Avoiding Common Contract Pitfalls
One of the problems with dealing with the deluge of laws and regulations is that we can get so caught up in the nuances that we forget to look at the real basic stuff. I was thinking of this yesterday when I came across a recently released decision by New York’s Appellate Division, First Department that underscores one of the biggest potential pitfalls credit unions face and also one of the easiest to avoid. In a nutshell, make sure that your contracts not only have a means of amendment to reflect changing circumstances, but that these provisions are actually utilized when requirements change. This may seem like obvious advice, but according to Judge Saxe “courts are presented over and over again with litigation arising out of circumstances where one party to a contract wrongfully presumes based on past practices that an oral modification will be sufficient.” The case, Nassau Beekman, LLC v. Ann/Nassau Realty, LLC, deals with a major Manhattan real estate transaction where millions of dollars were at stake. But it reflects three mistakes that credit unions and other businesses are sometimes susceptible to, particularly when they establish agreements with vendors with whom they have a good working relationship.
- Your contract amendments should not only have a provision requiring that amendments be made in writing, but these provisions have to be followed.
- Email is not a substitute for an actual change in the contract’s terms.
- The black and white letters of the law in contract terms trump past practice (i.e. the everybody does it defense) any day of the week.
The case that the Judge was clearly exasperated by involved a multi-million real estate transaction, the closing for which was repeatedly postponed by both parties. Eventually, in September 2008, the defendant property owner appeared for the closing but the lawyer for the plaintiff buyer did not. Despite a round of emails demonstrating that the parties had been negotiating, no written modification was made to the contract and six weeks later defendant sent a notice of termination informing the would-be buyers that they were keeping the down payment for breach of the contract.
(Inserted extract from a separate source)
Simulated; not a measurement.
{"formula": "FeAlBr6", "space_group": "Cm", "property": "orbital make-up of the electronic states", "method": {"name": "r²SCAN+U+rVV10 (U = 2.5 eV on Fe), with Löwdin's projections of the states", "program": "our DFT code", "known_error": "In our tests on eleven compounds of Cr to Ni, VASP's U, which acts on other orbitals than our DFT code's, gave the d states 1 to 9 points more of the valence edge, in one made the lowest empty state another band's, and moved the d states' centre up by up to 0.4 eV and the anion's p down by up to 0.6 in the five where those were compared, while another choice of orbitals often changes a share by 10 to 60% of itself."}, "notes": ["Our DFT code projects the states on free atoms' orbitals, made orthogonal by Löwdin's method, and our own script averages over energy, so counts and shares are approximate.", "A shell's centre is the mean energy of the middle 80% of its filled states, over all its element's atoms, and its marks are the means around their 10% and 90% points. Its count includes its share of the bonds, so a formally empty shell has one too.", "Energies are from the valence-band top, and states are counted down to −12 eV, or −17 for Al 3p and Br 4p. A shell may have gaps between its marks, so its centre is a mean and needn't be a level. Weight in a distant band can pull a mark far out, and the centre too.", "The U lowers the filled states of the shell that it acts on and raises the empty ones, so these figures depend on its size.", "The shares of the highest filled and the lowest empty state are means over any states that are degenerate with them. Those within 0.3 eV can differ, since a flatter band nearby can outweigh that state.", "The rest of the states lies in shells that aren't named, such as most elements' outer s, or in no orbital, as between the atoms. Most metals' empty p shells aren't projected on, so their neighbours' counts and shares take in part of that weight.", "These states are calculated without spin–orbit coupling, which would split Br 4p.", "The remaining notes are on the crystal's structure and ground state.", "In our tests on five chlorides and bromides, the gap in r²SCAN with a U was up to 1.5 eV too narrow.", "r²SCAN+U+rVV10 can choose the wrong magnetic order, or give one to a crystal that really has none."], "structure": {"cell": {"a": 12.579, "b": 7.284, "c": 7.21, "beta": 125.06}, "sites": [["Fe", "2a", 0, 0, 0], ["Al", "2a", 0.3069, 0, 0.1481], ["Br", "2a", 0.3464, 0, 0.8799], ["Br", "2a", 0.4754, 0, 0.5137], ["Br", "2a", 0.8219, 0, 0.6352], ["Br", "2a", 0.9689, 0, 0.2835], ["Br", "4b", 0.1572, 0.2432, 0.0712]], "relaxed_in": "r²SCAN+U+rVV10 (U = 2.5 eV on Fe)", "starting_structure": "a guess, made by putting other elements into another crystal's structure, and relaxing or resizing it with learned potentials"}, "values": {"filled_shells": {"Fe 3d": {"electrons_per_atom": 5.9, "centre_eV": -5.48, "lower_mark_eV": -6.3, "upper_mark_eV": -1.4}, "Al 3p": {"electrons_per_atom": 1.6, "centre_eV": null, "lower_mark_eV": null, "upper_mark_eV": -1.4}, "Br 4p": {"electrons_per_atom": 5.4, "centre_eV": -1.48, "lower_mark_eV": -3.6, "upper_mark_eV": -0.2}}, "shares_within_0.3_eV_of_the_valence_band_top_percent": {"Br 4p": 96, "Fe 3d": 2, "the rest": 1}, "shares_within_0.3_eV_of_the_conduction_band_bottom_percent": {"Fe 3d": 79, "Br 4p": 18, "the rest": 2}, "shares_of_the_highest_filled_state_percent": {"Br 4p": 97, "Fe 3d": 2, "Al 3p": 1, "the rest": 1}, "shares_of_the_lowest_empty_state_percent": {"Fe 3d": 74, "Br 4p": 23, "the rest": 2}}, "ground_state": {"method": "r²SCAN+U+rVV10", "program": "our DFT code", "energy_above_hull_meV_per_atom": 61, "magnetic_order": "antiferromagnetic"}, "notes_on_the_results": {"notes": ["Part of Al 3p lies far down, among the s bands, which pull its lower mark down to −14.4 eV, and can pull its centre too, which comes out at −6.46 eV, so neither is given as a value."]}, "run_times": {"this_property": ["Our DFT code, r²SCAN+U+rVV10 single point with density of states (16 atoms, 48 k-points, 384-point k-mesh for the density of states, spin-polarised): 2.3 min on 16 vCPUs (Intel Xeon)."]}}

Now remember all the ensuing litigation could have been prevented had the parties simply reduced whatever agreements they made to postpone closing dates to writing. Instead, the would-be property buyers were left to argue that it was common industry practice for postponement agreements to be made orally and then reduced to writing, that such an oral agreement was made, and that the emails exchanged between the parties were strong evidence of the agreement. All this might be true, but the contract itself stated that contract modifications had to be in writing and New York’s general obligation law codifies this requirement. But what about the email and the subsequent negotiations? While the subsequent action of parties can be used to demonstrate that an agreement was modified, such evidence has to be “unequivocably” related to the contract. Needless to say, this is a very high standard, which brings up one more point: always send your attorney copies of any emails and other communications that you have with a party with whom you are going to enter a contract. This is the best way to ensure that the contract reflects what it is the parties actually agreed to, while potentially saving you lots of money down the road.